Most Pride Month conversations begin with visibility.

Who is represented. Who is included. Who feels seen.

Yet as I reflected on a recent fireside chat hosted by NAB during Pride Month, alongside Yash Sharma , I found myself thinking about something deeper: belonging.

Throughout the conversation, we explored lived experiences, workplace realities, and the role organisations play in creating environments where people can show up as themselves. What stayed with me was not a particular statistic or framework. It was the reminder that inclusion is experienced in moments.

It is experienced when someone doesn’t have to edit their story before sharing it with colleagues. It is experienced when a manager responds with curiosity instead of assumptions. It is experienced when policies translate into everyday behaviours that make people feel respected, valued, and psychologically safe.

In my work with organisations across sectors, I often hear leaders speak about inclusion as a priority.
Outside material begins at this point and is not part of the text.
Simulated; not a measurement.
{"property": "core-level binding energies and their shifts (XPS)", "surface": "GaN(10-10), with one NH₂ on each top Ga and one H on each top N", "species": "What this step leaves on the surface.", "step": "First ligand exchange, on GaN(10-10), with one NH₂ on each top Ga and one H on each top N: HfCl₄ binds at N–H and loses Cl as HCl", "equation": "N–H* + HfCl₄ → N–HfCl₃* + HCl", "notation": "A star marks what is bound to the surface.", "molecules": ["HfCl₄, hafnium tetrachloride", "HCl, hydrogen chloride"], "structure_from": "r²SCAN+rVV10 in our DFT code relaxed it, after a search with a learned potential. In that functional the step's energy is -0.68 eV, where a negative one is downhill. That doesn't show that the step occurs, and the product may have lower forms.", "series": ["Core levels after a step on several surfaces: HfCl₄ binds at X–H and loses Cl as HCl, changing the surface", "Core levels after a step on GaN(10-10), with one NH₂ on each top Ga and one H on each top N: MCl₄ binds at N–H and loses Cl as HCl, changing the central atom M", "Core levels after a step on GaN(10-10), with one NH₂ on each top Ga and one H on each top N: HfL₄ binds at N–H and loses L as HL, changing the ligand L"], "slab": "The slab was cut from the bulk crystal, with 4 bilayers and the same ending on its back. That and the lowest 2 bilayers are held. The best arrangements from annealing with the learned potential PET-MAD-S were at most 0.01 eV lower in DFT. Here its cell has 48 Ga, 60 N, 35 H, Hf and 3 Cl in all, on 0.99 nm², which makes 1.01 of the added species per nm².", "definition": "A binding energy is the energy that takes one electron out of that atom's core shell, with the other electrons relaxed and the nuclei held, as in the main line of an X-ray photoelectron spectrum (XPS). It counts from the clean face's vacuum level, with the substrate's own lines held where they are on the clean face, as spectra are aligned in practice. A measured spectrum counts from the sample's Fermi level, and so lies several eV lower, so it's the distances between the lines here, the substrate's included, that compare with one. A shift is this line less the other, so that a positive one is a higher binding energy. Its initial-state part is the change in the depth of the shell's Kohn–Sham level without a hole, and its final-state part is the rest, which is negative where the hole is better screened. Satellites, multiplets and vibrations are left out.", "method": "Plane-wave PAW DFT in VASP 6.6.1, in r²SCAN, HSE06 and PBEsol, all on that one structure, with a cutoff of 450 eV, real-space projectors, Gaussian smearing of 0.05 eV, the Γ point, and the Coulomb kernel cut off across the vacuum. The PAW files are Ga_d, N_GW, H, Hf_sv_GW and Cl_GW. Each energy is the difference of two self-consistent total energies, with and without the hole (ΔSCF). The hole is spherical and has no spin, and the rest of the core is frozen. The runs have no spin. The electron leaves the slab. Our own classical correction turns the thin slab, with a hole in every cell, into a thick solid with one hole. It treats the hole as a charge in a layered dielectric (after Komsa and Pasquarello, Phys. Rev. Lett. 110, 095505, 2013), whose permittivity is the slab's own answer to a field in r²SCAN. With a hole the bands' fillings are held, with few or no empty bands, so VASP's warnings of too few bands and of their order are expected. The energy is minimised until a step gains under 3 meV, or for at most 16 steps (twice, if those still gain over 30), in PBEsol from the ground state's orbitals, and then in each other functional from the last one's. That aims at the state which grows out of the ground state, though where the hole pulls an empty level down, electrons can drift into it. Charges are Bader's, from critic2, and count the hole's own. They're only a rough guide to a shift, since a hole makes its atom's basin swell, and the border between two atoms of one element moves easily. So a species' gain of Bader electrons overstates what the hole draws from the slab, most of all where its atom is bonded to the surface. A bond here is a distance within about 0.4 Å of the sum of two covalent radii.", "scale": "The calculation gives only differences, so each functional is made to match one measured line of each element, which no shift depends on: Hf 4f7/2 at 14.2 eV from the Fermi level in hafnium (as given by the X-Ray Data Booklet), with HSE06 made to match r²SCAN on HfCl4 gas instead; Cl 2p3/2 at 207.39 eV in HCl gas (as given by Beach, 1985); N 1s at 405.52 eV in NH3 gas (as given by Jana and Herbert, 2023); Ga 2p3/2 at 1116.4 eV from the Fermi level in gallium (as given by the X-Ray Data Booklet), with HSE06 made to match r²SCAN on GaMe3 gas instead.", "known_errors": "Our lab check was on OH, water and small molecules on oxides, half of them on TiO₂, and OH on GaN. r²SCAN missed 14 measured shifts between two lines of one element in one sample by 0.30 eV on average, or 11% of their mean size (HSE06 by 0.31 eV and PBEsol by 0.29 eV), and by 1.1 at most, and had the right sign in 14 of the 14 of 0.2 eV or more. It missed 5 distances between lines of unlike elements by 0.28 eV on average, or 0.14% (HSE06 by 0.23 eV and PBEsol by 0.45 eV), and by 0.5 at most. That met our own marks. It had no case like this one, with such a species on this sort of substrate, so these values' errors may be larger. A transition metal's own line in a compound is less sure: r²SCAN missed 6 measured shifts of Ti, Cr, Fe and Co between gases by 0.45 eV on average, or 18% (HSE06 by 0.30 eV). The scale of Hf and Ga is set in a metallic crystal, and carries over to other materials less well. On such scales r²SCAN's binding energies of gases were off from measurements by -0.1 to +0.1 eV for Sn, -1.2 to -0.3 eV for Ti, -1.1 to -0.3 eV for Cr, +0.3 to +0.4 eV for Fe and +0.2 to +0.9 eV for Co (at most 0.3%), and no other element was tested. A distance between such a line and another element's has that error too, and shifts between like compounds should be surer. In the tests by which we chose the PAW files, r²SCAN's shifts between molecules differed on average from those of all-electron PySCF, whose whole core relaxes, by 0.01 eV for Hf (0%; 3 molecules; 0.24 eV in the final-state part alone), 0.05 eV for Cl (2%; 7 molecules; 0.02 eV in the final-state part alone), 0.04 eV for N (1%; 8 molecules; 0.03 eV in the final-state part alone) and 0.08 eV for Ga (4%; 4 molecules; 0.27 eV in the final-state part alone). In tests on a few insulators and semiconductors, a line moved by 0.03 eV on average and 0.16 at most with the holes twice as far apart, at the same coverage (21 holes, in PBEsol); by 0.03 eV on average and 0.10 at most with a thicker slab (9 holes, in PBEsol); by 0.01 eV on average and 0.08 at most with a finer k-mesh (15 holes, in PBEsol); by 0.03 eV on average and 0.13 at most with a cutoff of 600 eV and exact projectors (9 holes, in r²SCAN). Between our thin slabs of one compound, the distance of the substrate's own lines from each other varies by up to about 0.4 eV (0.7 in SrTiO₃). No shift of a surface species from a free molecule was checked against measurements, and such a one also has the error of the face's vacuum level. The lines are for this coverage, and include the field of the species in the other cells. In three PBEsol tests outside metals, a quarter of the coverage moved a line by 0.14 to 0.37 eV, or 14 to 27% of the species' change to the vacuum level. A line also depends on its structure: bonds 0.02 Å shorter moved one molecule's Hf 4f by 0.22 eV.", "substrate": {"about": "Its own lines are of a hole on one atom near the clean slab's middle, which is only 6 Å under its outermost atoms, moved by their initial-state shifts to the mean of that element's atoms there.", "binding_energy_eV": {"Ga 2p3/2": {"r²SCAN": 1121.02, "HSE06": 1121.1, "PBEsol": 1120.82}, "N 1s": {"r²SCAN": 401.07, "HSE06": 401.18, "PBEsol": 401.23}}, "electronic_permittivity_in_the_slab's_middle_in_r²SCAN": 5.3, "change_of_the_vacuum_level_from_the_clean_face's_in_r²SCAN_eV": 1.57}, "lines": [{"line": "Hf 4f7/2", "atom": "Hf1", "which_is": "Hf in Cl3Hf, bonded to 3 Cl, and to 2 N of the surface", "atoms_like_it_with_itself": 1, "bond_lengths_ang": {"Cl": [2.35, 2.44, 2.45], "surface N": [1.94, 2.29]}, "height_over_the_clean_face's_outermost_heavy_atom_ang": 1.3, "binding_energy_eV": {"r²SCAN": 20.53, "HSE06": 20.54, "PBEsol": 20.15}, "shifts": [{"from": "free HfCl4's Hf bonded to 4 Cl", "eV": {"r²SCAN": -3.74, "HSE06": -3.73, "PBEsol": -3.74}, "initial-state_part_in_r²SCAN_eV": -2.44, "final-state_part_in_r²SCAN_eV": -1.3}], "in_r²SCAN": {"bader_charge_without_and_with_the_hole_e": [2.36, 2.37], "species'_gain_of_bader_electrons_with_the_hole": 0.47, "correction_for_the_hole's_images_already_included_eV": 4.03}}, {"line": "Cl 2p3/2", "atom": "Cl2", "which_is": "Cl in Cl3Hf, bonded to Hf", "atoms_like_it_with_itself": 3, "bond_lengths_ang": {"Hf": [2.45]}, "hydrogen_bonds": ["accepted from N, 2.44 Å from the H"], "height_over_the_clean_face's_outermost_heavy_atom_ang": 1.3, "binding_energy_eV": {"r²SCAN": 202.74, "HSE06": 202.77, "PBEsol": 202.75}, "shifts": [{"from": "free HfCl4's Cl bonded to Hf", "eV": {"r²SCAN": -3.39, "HSE06": -3.38, "PBEsol": -3.39}, "initial-state_part_in_r²SCAN_eV": -2.15, "final-state_part_in_r²SCAN_eV": -1.24}], "in_r²SCAN": {"bader_charge_without_and_with_the_hole_e": [-0.7, 0.03], "species'_gain_of_bader_electrons_with_the_hole": 0.18, "range_of_the_like_atoms'_initial-state_shifts_from_this_one_eV": [-0.19, 0.02], "correction_for_the_hole's_images_already_included_eV": 4.03}}, {"line": "N 1s", "atom": "N3", "which_is": "surface N bonded to 2 H and Ga, and to Hf of the species", "atoms_like_it_with_itself": 1, "bond_lengths_ang": {"H": [1.02, 1.02], "Ga": [1.97], "species Hf": [2.29]}, "height_over_the_clean_face's_outermost_heavy_atom_ang": 0.1, "binding_energy_eV": {"r²SCAN": 403.0, "HSE06": 403.09, "PBEsol": 402.95}, "shifts": [{"from": "the substrate's own line", "eV": {"r²SCAN": 1.93, "HSE06": 1.91, "PBEsol": 1.72}, "initial-state_part_in_r²SCAN_eV": 0.65, "final-state_part_in_r²SCAN_eV": 1.28}], "in_r²SCAN": {"bader_charge_without_and_with_the_hole_e": [-1.4, -1.35], "correction_for_the_hole's_images_already_included_eV": 3.83}}, {"line": "N 1s", "atom": "N4", "which_is": "surface N bonded to H and Ga, and to Hf of the species", "atoms_like_it_with_itself": 1, "bond_lengths_ang": {"H": [1.03], "Ga": [1.89], "species Hf": [1.94]}, "hydrogen_bonds": ["accepted from N, 2.30 Å from the H", "donated to N, 2.06 Å from the H"], "height_over_the_clean_face's_outermost_heavy_atom_ang": 0.0, "binding_energy_eV": {"r²SCAN": 400.85, "HSE06": 400.92, "PBEsol": 400.96}, "shifts": [{"from": "the substrate's own line", "eV": {"r²SCAN": -0.22, "HSE06": -0.26, "PBEsol": -0.28}, "initial-state_part_in_r²SCAN_eV": -0.85, "final-state_part_in_r²SCAN_eV": 0.63}], "in_r²SCAN": {"bader_charge_without_and_with_the_hole_e": [-1.53, -1.32], "correction_for_the_hole's_images_already_included_eV": 3.86}}], "agreement_of_the_functionals": {"shifts_whose_sign_they_agree_on": 4, "shifts_whose_sign_they_disagree_on": 0, "their_mean_span": "0.07 eV, or 3% of the shifts' mean size"}, "clean_face's_top_atoms'_binding_energies_in_r²SCAN_eV": ["N bonded to 2 H and Ga, 0.0 Å deep: 401.96", "N bonded to H and 3 Ga, 1.8 Å deep: 401.97", "N bonded to 4 Ga, 2.7 Å deep: 401.12"], "structure": {"about": "In Å, with z along the outward normal. The atoms with lines are numbered, and the rest of the species and the slab's nearest atoms follow.", "cell_ang": [[10.845, 0.0, 0.0], [-4.937, 9.095, 0.0], [0.0, 0.0, 27.0]], "atoms": ["Hf1 0.00 0.00 0.00", "Cl2 1.82 -1.64 0.02", "N3 1.59 1.15 -1.18", "N4 -1.16 -0.77 -1.36", "Cl -0.94 2.26 0.07", "Cl -0.81 -0.63 2.11", "H 1.58 2.09 -0.79", "H 2.52 0.78 -1.01", "H -1.88 -1.48 -1.17", "Ga -1.41 -0.12 -3.11", "Ga 1.38 1.46 -3.11", "H -0.03 -2.57 -2.24", "H 2.76 -1.18 -2.19", "H -3.04 3.41 -0.88", "H 3.86 2.47 -0.62", "H -2.44 1.88 -2.19", "H -1.33 4.78 -0.96", "H -3.77 4.84 -0.62", "H 0.27 3.52 -2.24", "H -3.88 -1.49 -0.60", "H -0.56 6.16 -0.68", "N -3.80 -2.20 -1.32", "N 0.46 3.16 -3.18", "N -2.52 -1.39 -4.05", "N 0.14 -2.92 -3.18", "N 0.30 0.14 -4.01", "N 4.56 2.26 -1.32", "N -2.32 1.62 -3.17", "N 3.08 1.66 -4.01", "N 2.94 -1.40 -3.17"]}, "run_times": ["the ground state of a slab in VASP, in PBEsol and then r²SCAN and then HSE06, with its answer to a field (147 atoms): 2,531 s on 16 vCPUs (AMD EPYC).", "a core hole of a slab in VASP, in PBEsol and then r²SCAN and then HSE06, 4 runs (147 atoms): 1,916 to 2,240 s each on 16 vCPUs (AMD EPYC)."]}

The intention is genuine. The commitment is real. Yet intention alone does not create belonging.

People experience organisations through daily meetings, conversations, decisions, opportunities, and everyday interactions. They experience the culture around them. They feel whether they can speak openly. They think whether they have to conceal parts of themselves to feel accepted.

That is why Pride Month continues to matter.

It creates space for conversations that many people carry silently throughout their life. It invites organisations to listen. It encourages leaders to reflect on the experiences that exist within their teams. It reminds us that inclusion is not only about representation. It is about participation, voice, dignity, and trust.

One theme that surfaced repeatedly during our discussion was the importance of moving beyond symbolic gestures. Employees notice whether commitments are sustained. They notice whether support is visible throughout the year. They notice whether inclusion is embedded in both letter and spirit.

For organisations, this requires ongoing work. It requires leaders who are willing to listen even when the feedback feels uncomfortable. It requires systems that create access and opportunity. It requires cultures where people feel a genuine sense of belonging.

I left the conversation feeling hopeful.

Not because the work is complete. Not because every challenge has been solved.

I felt hopeful because these conversations are happening. People are sharing their stories. Leaders are engaging with difficult questions. Organisations are creating space to listen.

Pride Month gives us an opportunity to learn, evolve and celebrate as a society. It also gives us an opportunity to examine culture.

And perhaps that is the real invitation before us: not simply to acknowledge people for who they are, but to build workplaces where they can truly belong.

Listen with curiosity. Lead with empathy. Build with intention.